N.B.: The following is the opinion of the author, and does not necessarily reflect the views of any other CSLab personnel.
What's in a name? More than you might think.
A computer can have any number of names. A server machine which supports several functions might be known under the aliases "ftp.xmpl.toronto.edu," "www.xmpl.toronto.edu," "wais.xmpl.toronto.edu," and so on, in addition to whatever "official" name it might have. In fact, most machines at the University of Toronto have at least two names: one in toronto.edu, and one in utoronto.ca.

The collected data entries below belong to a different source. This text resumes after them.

Relaxed structures: GeBiSbSe4

One point defect at a time was put into a sheet of GeBiSbSe4: Se-on-Ge antisite; Se-on-Sb antisite; Bi-on-Sb antisite. The perfect cell has 28 atoms. Its lattice was held, and the atoms relaxed.

A sheet of GeBiSbSe4, relaxed in rev-vdW-DF2 (VASP):
28
Lattice="8.0617 0 0 -4.0308 6.9816 0 0 0 23.4834" pbc="T T F"
Se 0 0 6.432
Se 4.031 0 6.432
Se -2.015 3.491 6.432
Se 2.015 3.491 6.432
Ge 2.015 1.164 7.696
Ge 6.046 1.164 7.696
Ge 0 4.654 7.696
Ge 4.031 4.654 7.696
Se 0 2.327 9.909
Se 4.031 2.327 9.909
Se -2.015 5.818 9.909
Se 2.015 5.818 9.909
Bi 0 0 11.581
Bi 4.031 0 11.581
Bi -2.015 3.491 11.581
Bi 2.015 3.491 11.581
Se 2.015 1.164 13.567
Se 6.046 1.164 13.567
Se 0 4.654 13.567
Se 4.031 4.654 13.567
Sb 0 2.327 15.473
Sb 4.031 2.327 15.473
Sb -2.015 5.818 15.473
Sb 2.015 5.818 15.473
Se 0 0 17.031
Se 4.031 0 17.031
Se -2.015 3.491 17.031
Se 2.015 3.491 17.031

A neutral Se-on-Ge antisite in a sheet of GeBiSbSe4, 28-atom cell, relaxed in rev-vdW-DF2 (VASP):
28
Lattice="8.0617 0 0 -4.0308 6.9816 0 0 0 23.4834" pbc="T T F"
Se 2.015 3.768 6.407
Se 0.24 6.843 6.407
Se 3.791 6.843 6.407
Se -2.015 3.491 6.517
Se 2.015 1.164 6.78
Ge 6.046 1.169 7.831
Ge -0.005 4.652 7.831
Ge 4.036 4.652 7.831
Se 0.027 2.312 9.928
Se 4.004 2.312 9.928
Se -2.015 5.849 9.928
Se 2.015 5.818 9.959
Bi 0.004 0.002 11.629
Bi 4.027 0.002 11.629
Bi -2.015 3.491 11.563
Bi 2.015 3.486 11.629
Se 2.015 1.164 13.606
Se 6.046 1.177 13.582
Se -0.011 4.648 13.582
Se 4.042 4.648 13.582
Sb -0.005 2.33 15.504
Sb 4.035 2.33 15.504
Sb -2.015 5.813 15.504
Sb 2.015 5.818 15.48
Se 2.015 3.499 17.047
Se 0.007 6.977 17.047
Se 4.024 6.977 17.047
Se -2.015 3.491 17.064

A neutral Se-on-Sb antisite in a sheet of GeBiSbSe4, 28-atom cell, spin-polarized, relaxed in rev-vdW-DF2 (VASP):
28
Lattice="8.0617 0 0 -4.0308 6.9816 0 0 0 23.4834" pbc="T T F"
Se 4.031 0 6.416
Se 2.019 3.493 6.437
Se 6.043 3.493 6.437
Se 4.031 6.977 6.437
Ge 2.017 1.163 7.687
Ge 6.045 1.163 7.687
Ge 0 4.656 7.687
Ge 4.031 4.654 7.748
Se 0 2.327 9.799
Se 4.031 2.276 9.869
Se -1.971 5.844 9.869
Se 1.971 5.844 9.869
Bi 0 0 11.486
Bi -2.015 3.491 11.486
Bi 2.015 3.491 11.486
Bi 4.031 0 11.798
Se 4.031 4.654 13.429
Se 1.944 1.205 13.509
Se 6.117 1.205 13.509
Se 0 4.572 13.509
Sb 4.031 2.323 15.307
Sb -2.011 5.82 15.307
Sb 2.011 5.82 15.307
Se 0 2.327 16.708
Se 4.031 0 16.889
Se 2.23 3.614 17.027
Se 5.832 3.614 17.027
Se 4.031 6.734 17.027

A neutral Bi-on-Sb antisite in a sheet of GeBiSbSe4, 28-atom cell, relaxed in rev-vdW-DF2 (VASP):
28
Lattice="8.0617 0 0 -4.0308 6.9816 0 0 0 23.4834" pbc="T T F"
Se 0 0 6.422
Se 4.031 0 6.419
Se -2.015 3.491 6.422
Se 2.015 3.491 6.422
Ge 2.017 1.162 7.687
Ge 6.044 1.162 7.687
Ge 0 4.657 7.687
Ge 4.031 4.654 7.681
Se 0 2.327 9.912
Se 4.031 2.339 9.891
Se -2.025 5.812 9.891
Se 2.025 5.812 9.891
Bi 4.031 0 11.509
Bi 0 0.001 11.587
Bi -2.014 3.49 11.587
Bi 2.014 3.49 11.587
Se 2.03 1.155 13.55
Se 6.031 1.155 13.55
Se 0 4.672 13.55
Se 4.031 4.654 13.582
Bi 0 2.327 15.457
Sb 4.031 2.339 15.503
Sb -2.025 5.812 15.503
Sb 2.025 5.812 15.503
Se 4.031 0 17.057
Se 2.073 3.524 17.073
Se 5.989 3.524 17.073
Se 4.031 6.915 17.073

However, a machine must also have one distinguished name, called its canonical hostname. This is the name which is returned when the system's IP address is looked up, and there are a number of situations in which the canonical name must be used. For example:
There are a number of departments at the University of Toronto which prefer to use a partially qualified domain name as the canonical name for on-campus hosts, instead of the fully qualified name. For example, within the Department of Computer Science, the canonical name of one of the compute servers is the partially qualified domain name "qew.cs," rather than he fully qualified domain name "qew.cs.toronto.edu."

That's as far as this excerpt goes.